As I alluded to above, if you have a very large sample where you can be reasonably sure that sample means are normally distributed, you will probably get a better $p$-value from a $t$-test. Compared to a $t$-test, you can usually run a valid Kolmogorov-Smirnov test with fewer data points, and if the distributions are oddly shaped (eg if they have the same mean, but very different behavior at the tails), the K-S test will often tell you that they are different when a $t$-test might say that the distributions are the same. Remember, a $t$-test tests whether the two samples have different means while a Kolmogorov-Smirnov test determines whether the samples are drawn from different distributions.

Finally, a Kolmogorov-Smirnov test needs at least $O(n \log n)$ time on unsorted data because you need to sort your data to find its CDF. $t$-tests and other similar tests which use descriptive statistics can be computed in $O(n)$ time without sorting the data. However, if you already have sorted data, like database data, you can compute a Kolmogorov-Smirnov test in one pass over the data. A $t$-test similarly needs one pass.

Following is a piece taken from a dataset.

formula	symmetry	system	method	result
YbPd	Pm-3m	(100) face, outermost layer Yb, subsurface Pd and, on the other side, outermost layer Pd, subsurface Yb	r2SCAN	average surface energy of the two slab faces 1.52 J m-2; mean direction-averaged surface stress (tensile positive) -0.1 N/m
GaSiSe3	P-31m	-	r2SCAN+rVV10	cell volume per atom 23.1 Å³ per atom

When the $t$-test Doesn’t Help

In performance testing, we often see optimizations that help tails of distributions, and keep means relatively unchanged. $t$-tests will reject these effects, while a Kolmogorov-Smirnov test will show an improvement. Here is an example of two datasets with 50 points:

In this case, the two datasets have very similar means: $0.55$ (blue) and $0.50$ (yellow). However, the standard deviations of the distributions are very different: $0.21$ for the blue sample, and $0.11$ for the yellow sample. A $t$-test yields a $p$-value of $0.133$ when comparing these samples, while a Kolmogorov-Smirnov test yields a $p$-value of $0.012$! Visually, these samples are very different, and the Kolmogorov-Smirnov test helps you argue that.

Replacing $t$-Tests with Kolmogorov-Smirnov Tests

Returning to our example of testing a performance improvement, the usual way to solve this problem with $t$-tests is to run a massive number of samples and split the sample pool into several trials. For example, a set of 100,000 runs would be split into 50 “trials” of 2,000 runs. On each trial, you produce descriptive statistics, such as 90th and 99th percentiles, relying on the size of each trial to make sure that the central limit theorem kicks in. These are then compared using $t$-tests, one for the set of 90th percentiles, one for the set of means, etc.

It is a lot easier to use one Kolmogorov-Smirnov test rather than to split your sample artificially so you can use $t$-tests, and you can use it to detect much subtler effects! Alternatively, you can get a similar sensitivity from a Kolmogorov-Smirnov test by running 50 samples that you would get from $t$-testing 50 trials of 2,000 samples each. In both cases, $n = 50$.

When you actually want to compare two means, the $t$-test is the right thing to use. When you want to compare distributions, it is a lot better to use Kolmogorov-Smirnov tests.

Conclusions

The Kolmogorov-Smirnov test is a powerful statistical test that lets you avoid some of the problems of traditional statistical tests. A Kolmogorov-Smirnov test lets you compare an entire distribution against another distribution, so you can detect changes at the tails of a distribution that do not affect the means. It carries no assumptions about the datasets or distributions used. Finally, the Kolmogorov-Smirnov test allows you to accurately scale down these questions to tens of samples. It is a very useful statistical technique to add to your arsenal as a performance engineer or data scientist.